A CUP OF TEA
Setting. Note the setting of this and “The Water-Hole,” “The Knight’s Move,” “The Weaver Who Clad the Summer,” “A Certain Rich Man.” In which of them is the outer setting a place for the rehearsal of the story which follows? In which is the setting that of the immediate story-action? What is the general value of a table scene to the writer who wishes to present his story in the “rehearsed” manner? How does a camp-fire compare with it? (Read, for example, Kipling’s “The Courting of Dinah Shadd.”)
Introduction, with Emphasis on Characters. Why is so long an introductory paragraph given to Burnaby?
Study the comment on guests and hostess, and observe that the English financier must have an important part in the ensuing action. “Sir John had inherited an imagination.” Is this stated characteristic proved by subsequent disclosures?
How is Burnaby’s entrance emphasized?
“She was interested by now” (page 48), an old device and an excellent one for catching the reader’s attention. The logic is this: “If that fascinating lady is interested, there must be a reason.” Sir Conan Doyle employs it often in the Sherlock Holmes stories, when Sherlock asks for a repetition of a situation supposedly just presented. It is thus put before the reader who assumes that it must be worth hearing once, if Sherlock will hear it twice.
What reason exists for Burnaby’s story as a predecessor to Sir John’s? Does it motivate the telling of Sir John’s? If so, does it also prejudice the reader in favor of one or the other men? Does it incite curiosity as to the squawman with a promise that curiosity will be satisfied? Suppose that some other cause produced Sir John’s story and the reader were left to surmise what became of Bewsher. Would sympathy be with Bewsher in an increased or diminished degree?

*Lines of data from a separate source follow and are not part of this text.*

Computed values

crystal, system, method, remark, result
gas-phase reaction InMe(OH)2 → In(OH)2 + Me, -, a collision-limit estimate on r2SCAN-D4//PBE0-D3(BJ), not checked against measurements, "maximum possible log10 k∞ at 200 °C, k∞ in s⁻¹ -7.9; maximum possible log10 k∞ at 300 °C, k∞ in s⁻¹ -3.4; maximum possible log10 k∞ at 400 °C, k∞ in s⁻¹ -0.3"
gas-phase reaction GaMe2(SiH3) → GaMe2 + SiH3, -, a collision-limit estimate on PBE0-D3(BJ), not checked against measurements, "maximum possible log10 k∞ at 200 °C, k∞ in s⁻¹ -13.5; maximum possible log10 k∞ at 300 °C, k∞ in s⁻¹ -8.1; maximum possible log10 k∞ at 400 °C, k∞ in s⁻¹ -4.3"
gas-phase reaction Hf(iPr)(OMe)3 → Hf(OMe)3 + iPr, -, a collision-limit estimate on CCSD(T)//PBE0-D3(BJ), not checked against measurements, "maximum possible log10 k∞ at 200 °C, k∞ in s⁻¹ -10.0; maximum possible log10 k∞ at 300 °C, k∞ in s⁻¹ -4.5; maximum possible log10 k∞ at 400 °C, k∞ in s⁻¹ -0.7"
gas-phase reaction SbH2(NMe2) → SbH2 + NMe2, -, a collision-limit estimate on r2SCAN-D4//PBE0-D3(BJ), not checked against measurements, "maximum possible log10 k∞ at 200 °C, k∞ in s⁻¹ -1.2; maximum possible log10 k∞ at 300 °C, k∞ in s⁻¹ 2.2; maximum possible log10 k∞ at 400 °C, k∞ in s⁻¹ 4.5"
gas-phase reaction WCl5(NiPr2) → WCl5 + NiPr2, -, a collision-limit estimate on ωB97M(2)//PBE0-D3(BJ), not checked against measurements; spin-orbit coupling is treated only roughly, "maximum possible log10 k∞ at 200 °C, k∞ in s⁻¹ -1.0; maximum possible log10 k∞ at 300 °C, k∞ in s⁻¹ 2.8; maximum possible log10 k∞ at 400 °C, k∞ in s⁻¹ 5.4"
gas-phase reaction Y(NMe2)3 → Y(NMe2)2 + NMe2, -, a collision-limit estimate on r2SCAN-D4//PBE0-D3(BJ), not checked against measurements, "maximum possible log10 k∞ at 200 °C, k∞ in s⁻¹ -15.4; maximum possible log10 k∞ at 300 °C, k∞ in s⁻¹ -9.3; maximum possible log10 k∞ at 400 °C, k∞ in s⁻¹ -5.1"
gas-phase reaction Zr(SiH3)(NMe2)3 → Zr(NMe2)3 + SiH3, -, a collision-limit estimate on ωB97M(2)//PBE0-D3(BJ), not checked against measurements, "maximum possible log10 k∞ at 200 °C, k∞ in s⁻¹ -12.8; maximum possible log10 k∞ at 300 °C, k∞ in s⁻¹ -7.4; maximum possible log10 k∞ at 400 °C, k∞ in s⁻¹ -3.6"
gas-phase reaction AlMe2(NEtMe) → AlMe(NEtMe) + Me, -, a collision-limit estimate on ωB97M-V//PBE0-D3(BJ), not checked against measurements, "maximum possible log10 k∞ at 200 °C, k∞ in s⁻¹ -21.9; maximum possible log10 k∞ at 300 °C, k∞ in s⁻¹ -14.9; maximum possible log10 k∞ at 400 °C, k∞ in s⁻¹ -10.0"
gas-phase reaction BH3 → BH2 + H, -, a collision-limit estimate on ωB97M-V//PBE0-D3(BJ), not checked against measurements, "maximum possible log10 k∞ at 200 °C, k∞ in s⁻¹ -32.1; maximum possible log10 k∞ at 300 °C, k∞ in s⁻¹ -23.5; maximum possible log10 k∞ at 400 °C, k∞ in s⁻¹ -17.5"
the gas-phase reaction SbH2Et → SbH2 + Et, -, a collision-limit estimate on ωB97M-V//PBE0-D3(BJ), not checked against measurements, "maximum possible log10 k∞ at 200 °C, k∞ in s⁻¹ -5.5; maximum possible log10 k∞ at 300 °C, k∞ in s⁻¹ -1.3; maximum possible log10 k∞ at 400 °C, k∞ in s⁻¹ 1.7"
gas-phase reaction LaCl2 → LaCl + Cl, -, a collision-limit estimate on ωB97M-V//PBE0-D3(BJ), not checked against measurements; spin-contaminated; a ground state's spin is unsure, "maximum possible log10 k∞ at 200 °C, k∞ in s⁻¹ -40.5; maximum possible log10 k∞ at 300 °C, k∞ in s⁻¹ -30.7; maximum possible log10 k∞ at 400 °C, k∞ in s⁻¹ -23.9"
gas-phase reaction Si(NMe2)3(OSiH3) → Si(NMe2)2(OSiH3) + NMe2, -, a collision-limit estimate on ωB97M(2)//PBE0-D3(BJ), not checked against measurements, "maximum possible log10 k∞ at 200 °C, k∞ in s⁻¹ -26.6; maximum possible log10 k∞ at 300 °C, k∞ in s⁻¹ -18.4; maximum possible log10 k∞ at 400 °C, k∞ in s⁻¹ -12.7"
gas-phase reaction ZrCl3Br → ZrCl3 + Br, -, a collision-limit estimate on PBE0-D3(BJ), not checked against measurements, "maximum possible log10 k∞ at 200 °C, k∞ in s⁻¹ -28.2; maximum possible log10 k∞ at 300 °C, k∞ in s⁻¹ -20.4; maximum possible log10 k∞ at 400 °C, k∞ in s⁻¹ -14.9"
gas-phase reaction NbF5(AsH3) → NbF5 + AsH3, -, a collision-limit estimate on PBE0-D3(BJ), not checked against measurements; at the collision or kT/h limit, "maximum possible log10 k∞ at 200 °C, k∞ in s⁻¹ 13.0"
gas-phase reaction Zn(acac)2(NMe3) → Zn(acac)2 + NMe3, acac: acetylacetonato, a collision-limit estimate on PBE0-D3(BJ), not checked against measurements, "maximum possible log10 k∞ at 200 °C, k∞ in s⁻¹ 12.8"
the gas-phase reaction Cu(dmae)2 → Cu(dmae) + dmae, dmae: 2-dimethylaminoethoxo, a collision-limit estimate on PBE0-D3(BJ), not checked against measurements, "maximum possible log10 k∞ at 200 °C, k∞ in s⁻¹ -16.6; maximum possible log10 k∞ at 300 °C, k∞ in s⁻¹ -9.9; maximum possible log10 k∞ at 400 °C, k∞ in s⁻¹ -5.3"
gas-phase reaction Zr(iBu)Cl3 → ZrCl3 + iBu, -, a collision-limit estimate on PBE0-D3(BJ), not checked against measurements, "maximum possible log10 k∞ at 200 °C, k∞ in s⁻¹ -10.8; maximum possible log10 k∞ at 300 °C, k∞ in s⁻¹ -5.4; maximum possible log10 k∞ at 400 °C, k∞ in s⁻¹ -1.7"
gas-phase reaction As(NCO)3 → As(NCO)2 + NCO, -, a collision-limit estimate on CCSD(T)//PBE0-D3(BJ), not checked against measurements, "maximum possible log10 k∞ at 200 °C, k∞ in s⁻¹ -16.2; maximum possible log10 k∞ at 300 °C, k∞ in s⁻¹ -10.1; maximum possible log10 k∞ at 400 °C, k∞ in s⁻¹ -5.8"
gas-phase reaction Ga(dmap) → Ga + dmap, dmap: 1-dimethylamino-2-propoxo, a collision-limit estimate on r2SCAN-D4//PBE0-D3(BJ), not checked against measurements, "maximum possible log10 k∞ at 200 °C, k∞ in s⁻¹ -27.2; maximum possible log10 k∞ at 300 °C, k∞ in s⁻¹ -19.5; maximum possible log10 k∞ at 400 °C, k∞ in s⁻¹ -14.0"
gas-phase reaction Ti(OH)(OMe)3 → Ti(OH)(OMe)2 + OMe, -, a collision-limit estimate on ωB97M(2)//PBE0-D3(BJ), not checked against measurements, "maximum possible log10 k∞ at 200 °C, k∞ in s⁻¹ -23.9; maximum possible log10 k∞ at 300 °C, k∞ in s⁻¹ -16.3; maximum possible log10 k∞ at 400 °C, k∞ in s⁻¹ -11.0"
gas-phase reaction Rh(iPr-amd)3 → Rh(iPr-amd)2 + iPr-amd, "iPr-amd: N,N'-diisopropylacetamidinato", a collision-limit estimate on PBE0-D3(BJ), not checked against measurements, "maximum possible log10 k∞ at 200 °C, k∞ in s⁻¹ -4.9; maximum possible log10 k∞ at 300 °C, k∞ in s⁻¹ 0.1; maximum possible log10 k∞ at 400 °C, k∞ in s⁻¹ 3.5"
gas-phase reaction [InCl2(NH2)]2 → 2 InCl2(NH2), -, a collision-limit estimate on ωB97M-V//PBE0-D3(BJ), not checked against measurements, "maximum possible log10 k∞ at 200 °C, k∞ in s⁻¹ -5.5; maximum possible log10 k∞ at 300 °C, k∞ in s⁻¹ -0.8; maximum possible log10 k∞ at 400 °C, k∞ in s⁻¹ 2.5"
gas-phase reaction GeH2(AsH3) → GeH2 + AsH3, -, a collision-limit estimate on ωB97M(2)//PBE0-D3(BJ), not checked against measurements, "maximum possible log10 k∞ at 200 °C, k∞ in s⁻¹ 9.0; maximum possible log10 k∞ at 300 °C, k∞ in s⁻¹ 10.2; maximum possible log10 k∞ at 400 °C, k∞ in s⁻¹ 11.1"
gas-phase reaction AsMe2(nPr) → AsMe2 + nPr, -, a collision-limit estimate on r2SCAN-D4//PBE0-D3(BJ), not checked against measurements, "maximum possible log10 k∞ at 200 °C, k∞ in s⁻¹ -6.4; maximum possible log10 k∞ at 300 °C, k∞ in s⁻¹ -1.9; maximum possible log10 k∞ at 400 °C, k∞ in s⁻¹ 1.3"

Why is Burnaby’s story briefer than Sir John’s? Would it be possible to reverse the comparative lengths with a new story-value? Try telling Bewsher’s story as he might tell it to Burnaby at the time of the tea incident.
How is point given to the squaw man’s name? What is the significance of the broken champagne glass? Have literary artists often fallen back on a broken glass by way of expressing emotion? Is it true to real life? Does it seem true in fiction?
Is there sufficient suggestion that Bewsher’s story is connected with that of Masters to justify initial interest in Sir John’s narrative? (See the dénouement of Burnaby’s.)
Where did you receive a hint that Masters is identifying himself with Morton?
The Heart of the Whole Story: Masters’ Story. Notice that Mr. Burt recognizes, as all artists do, the various climaxes of the narrative. This is indicated in what Sir John calls “high lights.”
The Initial Impulse (The “first high light”): Morton’s plan to cultivate the friendship of Bewsher.
Steps toward Dramatic Climax: The importance of himself comes home to Morton (“The second high light”). “The third did not come until fifteen years later” (Bewsher has been in India; Morton, in a Banking House in London): Morton desires a wife, luxury, and social standing. Bewsher turns up; he and Morton fall in love with the same girl. Bewsher leads, but he needs money. The “third high light,” then, after fifteen years, is Bewsher’s supplication. Morton makes him a rich man, but does not promise to keep him so.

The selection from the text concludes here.